Thursday, June 7, 2007

makin' like a hockey player and leafing

Coming Soon to an America near you!

Just got off the horn with Hawaiian Air, and Australia will be short one Ben come Sunday. Plan is to dust off from Sydney in four days, land in Honolulu ten and a half hours before I take off, hang out in Hawaii for a shade over a week, and then pop off to Santa Francomocisco on June 18th. From then I'll probably burn a week in the Bay Area before moseying to points east.

Aside from selling off the car ($800AUD, and the radiator went pear-shaped hours before I sold it. Lucked out with two Brits who didn't mind fixing it themselves for the right price.) the past week has been mostly waffling about what I should do - go back to the states and rustle up a job, pop off to NZ or thailand/laos/cambodia/malaysia and break the bank, or find some cash-in-hand work in australia and then pop off to other lands. I finally sacked up and decided to go home.

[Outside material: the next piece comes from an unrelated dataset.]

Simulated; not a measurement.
{"formula": "Li3BO3", "space_group": "P2_1/c", "property": "point defect", "of": {"defect": "C on O's site", "site": ["O", "4e", 0.1363, 0.1736, 0.7215]}, "method": {"name": "r²SCAN supercell at one k-point, searched from several starting structures in PBEsol, corrected for its size, and set against HSE06's band edges", "program": "VASP 6.6.1, with our DFT code for the band edges and the permittivity, and pydefect 0.10.1 for the correction", "known_error": "Twenty-four acceptors' levels were 0.26 eV from measured ones on average, and mostly too deep; formation energies were 0.5 eV off for Schottky and Frenkel pairs, nearly all in halides, and a like calculation of neutral oxygen vacancies was 0.8 eV off."}, "notes": ["Each charge's spin was chosen at a k-point that splits degenerate levels, and in PBEsol unless another came close there, so a higher one may be the true one. Only the nearest neighbours are listed, so longer bonds may be left out.", "The remaining notes are on the crystal's structure and ground state.", "The gap in r²SCAN is typically 20 to 30% too narrow, by our tests."], "caution": "Some of these results are doubtful; see the notes after them.", "structure": {"cell": {"a": 3.24, "b": 9.143, "c": 8.272, "beta": 101}, "sites": [["Li", "4e", 0.0087, 0.2324, 0.4826], ["Li", "4e", 0.2239, 0.0231, 0.8879], ["Li", "4e", 0.4076, 0.5729, 0.8671], ["B", "4e", 0.302, 0.1861, 0.2458], ["O", "4e", 0.1363, 0.1736, 0.7215], ["O", "4e", 0.2725, 0.0935, 0.1118], ["O", "4e", 0.4728, 0.1375, 0.4015]], "relaxed_in": "r²SCAN", "starting_structure": "a measured one from the Crystallography Open Database"}, "values": {"stable_charges": null, "transition_levels": null, "formation_energy_with_fermi_level_at_valence_band_top_eV": null, "formation_energy_with_fermi_level_in_mid_gap_eV": null}, "ground_state": {"method": "r²SCAN", "program": "our DFT code", "energy_above_hull_meV_per_atom": 0, "magnetic_order": "none"}, "notes_on_the_results": {"notes": ["Charges from +2 to −2 were calculated, in a supercell of 112 atoms whose images lie 9.5 Å apart. There, at one mean-value k-point, away from Γ, VASP relaxed 19 defect structures with PBEsol, and then, with r²SCAN, the best at each charge that the defect held. A relaxation stops, often at its first step in the second functional, once it is predicted to gain under 4 meV more in the first or 8 meV in the second, and that gain is counted. One that runs out of steps may have up to 50 meV left. The size correction (after Kumagai and Oba) uses a static permittivity of 5.3 to 8.5 by axis. Of three sites it is on the one that is lowest at a charge of −2, by 0.51 and 0.81 eV in PBEsol. Its other charges were started only there, and on another site its levels may differ.", "The band edges are HSE06's, by our DFT code, 7.3 eV apart. Aligned by the mean electrostatic potential, HSE06's valence-band top lies 0.88 eV below r²SCAN's, and its conduction-band bottom 0.26 eV above r²SCAN's, whose gap is 6.13 eV with the supercell's settings. Unless it is said below, a deep level stays put while those edges move, so its depth changes by that edge's shift.", "The defect's levels aren't settled, since at a charge of +2 a run didn't finish or didn't settle.", "The study goes on without counting those runs of the defect, so none of the numbers below is settled. As the Fermi level rises through the gap, the defect's charge goes from +2 to +1, then 0, then −1, then −2. (+2/+1) lies 0.80 eV above the valence-band top and 6.47 eV below the conduction-band bottom. (+1/0) lies 1.90 eV above the valence-band top and 5.37 eV below the conduction-band bottom. (0/−1) lies 3.90 eV above the valence-band top and 3.37 eV below the conduction-band bottom. (−1/−2) lies 5.63 eV above the valence-band top and 1.64 eV below the conduction-band bottom.", "At a charge of −2, it has 2 B at 1.51 to 1.71 Å and 5 Li at 1.98 to 2.26 Å, where O had 1 B at 1.39 Å and 4 Li at 1.93 to 2.01 Å, and lies 0.7 Å off the site. At a charge of −1, with one unpaired electron and 61% of the atoms' spin on one C, it has 2 B at 1.52 to 1.76 Å and 4 Li at 2.03 to 2.18 Å, where O had 1 B at 1.39 Å and 4 Li at 1.93 to 2.01 Å (of which 1 Li is now 2.51 Å away), and lies 0.7 Å off the site. At a charge of 0, with two unpaired electrons and 68% of the atoms' spin on one C, it has 1 B at 1.55 Å and 5 Li at 2.06 to 2.30 Å, where O had 1 B at 1.39 Å and 5 Li at 1.93 to 2.43 Å. At a charge of +1, with one unpaired electron and 63% of the atoms' spin on one C, it has 1 B at 1.48 Å, 1 O at 1.63 Å and 1 Li at 2.05 Å, where O had 1 B at 1.39 Å and 4 Li at 1.93 to 2.01 Å (of which 3 Li are now 2.29 to 2.60 Å away), and lies 0.4 Å off the site. At a charge of +2, it has 1 O at 1.38 Å, 1 B at 1.50 Å and 1 Li at 2.06 Å, where O had 1 B at 1.39 Å and 4 Li at 1.93 to 2.01 Å (of which 3 Li are now 2.46 to 2.95 Å away), and lies 0.7 Å off the site, and one Li atom has moved 0.8 Å off its site.", "Formation energy, not settled: 3.92 eV with the Fermi level in mid-gap (1.22 eV at the valence-band top and −1.09 eV at the conduction-band bottom), under the conditions of growth that favour the defect most, with chemical potentials, counted from the elements at 0 K, of 0.00 eV for C and −4.83 eV for O, in equilibrium with elemental C, solid Li₂O from the Materials Project and solid LiBC from the Materials Project. Where the energy is below zero, the defect would form until it had moved the Fermi level.", "At a charge of −1 the defect can capture a hole from the valence-band top, which frees 3.90 eV. Its luminescence isn't settled, since its levels aren't, so these numbers are only for information. The atoms then move, by 3.5 amu^½ Å in mass-weighted distance, and give 2.07 eV to phonons, so the emission peaks at 1.83 eV. Of that relaxation, 0.47 eV is the correction for the cell's size, mostly for the ions' polarisation beyond it. The motion and its forces are only those within the cell. By the forces that set off that motion, the phonons' mean energy is 70 meV, and so the Huang–Rhys factor is 29. That makes the band 0.90 eV wide at half its height in the cold, and 0.96 eV at 300 K. The two states' parabolas cross 0.41 eV up, which is the classical barrier to capture without light. Any error in HSE06's gap passes into these energies.", "At a charge of +2 at least one starting structure didn't settle, or rearranged the whole cell, and is left out."]}, "run_times": {"this_property": ["Our DFT code, r²SCAN single point (28 atoms, 48 k-points): 10 s on 4 vCPUs (AMD EPYC).", "Our DFT code, HSE06 single point (28 atoms, 20 k-points): 38 s on 16 vCPUs (AMD EPYC).", "Our DFT code, r²SCAN single point with band energies (28 atoms, 108 k-points, bands at 4 k-points): 7 s on 16 vCPUs (AMD EPYC).", "Our DFT code, r²SCAN DFPT Γ-point phonons, permittivity and Born charges with their ground state (28 atoms, 48 k-points, further k-points of its own for the field's response): 37 s on 16 vCPUs (AMD EPYC).", "pydefect, finite-size charge corrections, 18 runs: 2 to 3 s each on 4 vCPUs, summing to 38 s.", "Its runs, timed or not, include those on the perfect crystal, and any on an element, but not those behind its hull of competing phases."]}}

I'm in no particular rush to get home, but it seems like the right choice. That's not to say I don't miss friends, family, and familiarity - I missed them the moment I left. It's more that there's no deadline, mostly no job or classes to start. But the biggest question I've got right now (and for the past few years) is if I've got the chops to actually work - to actually design something I'm proud of, to produce something to call my own, to actually affect something other than my own development; to just make Something happen. And to misuse; semicolons. It sounds like hippie crap even as I write it, but it feels right. Staying here and working wouldn't be the challenge I'm looking for, despite getting flair points for being NotAmerica. Maybe an engineering job in NZ, Dubai, or perhaps Europe would scratch the travel itch and chip away at the work thing at the same time. I feel like I'm almost over my Having A Purpose hangup, and willing to finally try something. Or maybe I'm just trying to tack some personal change on at the end of this Oz trip.

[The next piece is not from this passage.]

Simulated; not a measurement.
{"formula": "TlIn2GaF6", "space_group": "R-3", "property": "relaxed structure and formation energy", "method": {"name": "r²SCAN", "program": "our DFT code", "known_error": "On oxides and halides in our tests, it missed measured formation enthalpies by 0.07 eV per atom and volumes by 1% on average. Its competing phases and elements may have used any of our builds. Put on one zero, their energies agreed within 0.13 meV per atom in nine of ten, but about one magnetic run in fifty ended in another state."}, "notes": ["DFT took every step of the relaxation. No distortion of lower symmetry was looked for, except any that an order of spins or orbitals brings, so the crystal may be unstable against one.", "The values with spin–orbit coupling rest on a further run, with no atom moved. All the others leave it out. In our tests on six compounds, our DFT code and VASP differed by 0.01 eV per atom on average in the coupling's effect on the formation energy.", "The hull is built from a list of measured and predicted phases of these elements, in the same method. Most of those were relaxed by a learned potential and then loosely by DFT, which in a few left the potential's cell as it was.", "Without spin–orbit coupling, which lowers free atoms of Tl, Pb, Bi and Po, the cohesive energy is too high.", "The formation energy is relative to hcp Tl, tetragonal In, α-Ga and F₂ molecules.", "Our list of phases has no other structure of this formula, so none was compared.", "Without spin–orbit coupling, the gap in r²SCAN of a halide of Tl or Pb is typically about 10% too narrow.", "With spin–orbit coupling a gap in r²SCAN is usually too narrow, so it needn't be nearer the real one than the gap without."], "caution": "Some of these results are doubtful; see the notes after them.", "values": {"formation_energy_eV_per_atom": -2.289, "energy_above_hull_meV_per_atom": 42, "cohesive_energy_eV_per_atom": 3.79, "band_gap_eV": 2.93, "gap_is_direct": false, "least_direct_gap_eV": 3.14, "density_g_per_cm3": 5.76, "volume_Å3_per_atom": 17.82, "magnetic_order": "none", "formation_energy_with_spin_orbit_eV_per_atom": -2.267, "band_gap_with_spin_orbit_eV": 2.82, "least_direct_gap_with_spin_orbit_eV": 3.04, "dimensions_of_bonding": 3, "is_polar": false, "nearest_neighbours_Å": {"Ga–F": 1.91, "In–F": 2.48, "Tl–F": 2.84}, "neighbours": {"Tl": "6 F at 2.84 Å and 2 In at 3.47 Å", "In": "6 F (3 at 2.48 and 3 at 2.86 Å), 1 Ga at 3.16 Å and 1 Tl at 3.47 Å", "Ga": "6 F at 1.91 Å [GaF₆ octahedron, angles 86 to 94°]", "F": "1 Ga at 1.91 Å, 2 In at 2.48 and 2.86 Å and 1 Tl at 2.84 Å"}, "lowest_mixture_of_other_formulas": [{"formula": "TlGaF4", "space_group": "C2/c", "share_of_atoms": 0.5, "formation_energy_eV_per_atom": -2.636, "structure_is_by_analogy": true}, {"formula": "TlIn3F10", "space_group": "Pmma", "share_of_atoms": 0.233, "formation_energy_eV_per_atom": -2.708, "structure_is_by_analogy": true}, {"formula": "InGaF6", "space_group": "R-3", "share_of_atoms": 0.133, "formation_energy_eV_per_atom": -2.859, "structure_is_from": "Alexandria"}, {"formula": "In", "share_of_atoms": 0.133}], "energy_above_that_mixture_meV_per_atom": 42}, "structure": {"cell": {"a": 6.823, "c": 13.259}, "sites": [["Tl", "3a", 0, 0, 0], ["In", "6c", 0, 0, 0.2617], ["Ga", "3b", 0, 0, 0.5], ["F", "18f", 0.0248, 0.2304, 0.5891]], "relaxed_in": "r²SCAN", "before_relaxation": {"source": "a calculated one from the Alexandria database", "space_group": "P-1", "cell": {"a": 5.962, "b": 5.985, "c": 6.241, "alpha": 70.09, "beta": 69.82, "gamma": 67.94}, "sites": [["Tl", "1a", 0, 0, 0], ["In", "2i", 0.2555, 0.2592, 0.2709], ["Ga", "1h", 0.5, 0.5, 0.5], ["F", "2i", 0.2044, 0.3834, 0.6406], ["F", "2i", 0.335, 0.8042, 0.6066], ["F", "2i", 0.3835, 0.6426, 0.2163]]}}, "notes_on_the_results": {"notes": ["The crystal's relaxation began in space group P-1 with 10 atoms in the primitive cell, and ended within 0.03 Å of the higher symmetry of space group R-3.", "Through its 6 F, Tl shares edges with 6 In, and corners with 6 Ga. Through its 6 F, In shares a face with 1 Ga, edges with 3 Tl and 3 In, and corners with 3 Ga. Through its 6 F, Ga shares faces with 2 In, and corners with 6 Tl and 6 In.", "Started from a learned potential's guess instead, DFT relaxes the crystal into another form, which isn't clearly lower.", "No moments survive from a start with parallel spins.", "The band gap is indirect, from a point near k = (0.01, 0, 0.68) to a point near k = (0.28, 0.43, 0.53). The least direct gap lies at a point near k = (0.29, 0.4, 0.52). Here k is in the reciprocal axes of the conventional cell."]}, "run_times": {"relaxation_and_ground_state": ["The learned potential PET-MAD, first guess at the structure, which DFT may not use (10 atoms): 12 s on 4 vCPUs (AMD EPYC).", "Our DFT code, r²SCAN single point, 3 runs (10 atoms): from 9 s (36 k-points) to 19 s (60 k-points, spin-polarised) on 4 vCPUs (Intel Xeon), summing to 42 s.", "Our DFT code, r²SCAN relaxation, 4 runs (10 atoms): from 5 s (48 k-points, 3 steps) to 24 s (252 k-points, 2 steps) on 16 vCPUs (Intel Xeon), summing to 51 s.", "Our DFT code, r²SCAN relaxation, 2 runs (10 atoms, 36 k-points): 22 s (5 steps) and 23 s (10 steps) on 4 vCPUs (Intel Xeon).", "Our DFT code, r²SCAN single point with band energies (10 atoms, 48 k-points, bands at 180 k-points): 14 s on 16 vCPUs (Intel Xeon).", "Our DFT code, r²SCAN single point with band energies, 2 runs (10 atoms, 48 k-points): 14 s (bands at 75 k-points) and 19 s (bands at 91 k-points) on 4 vCPUs (Intel Xeon).", "Our DFT code, r²SCAN+SOC single point with band energies, 2 runs (10 atoms, 36 k-points): 9 s (bands at 17 k-points) and 9 s (with a search for the band edges over many further k-points) on 16 vCPUs (Intel Xeon).", "Together these used 31 vCPU-minutes."]}}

Here's where the paragraph about how travelling has 'changed me' (Changed Me? don't think I like the capitalizationing anymore) would go - but I haven't the slightest idea how it has. It was frightenly easy to slip into old internet-addict (short-term mental stimulation addict) habits once I lost momentum here in Sydney/Manly - so I'm not exactly some phoenix reborn. A friend pointed out, I may well realize further down the road that something has changed. Either way, I can say for sure, it certainly has been a trip.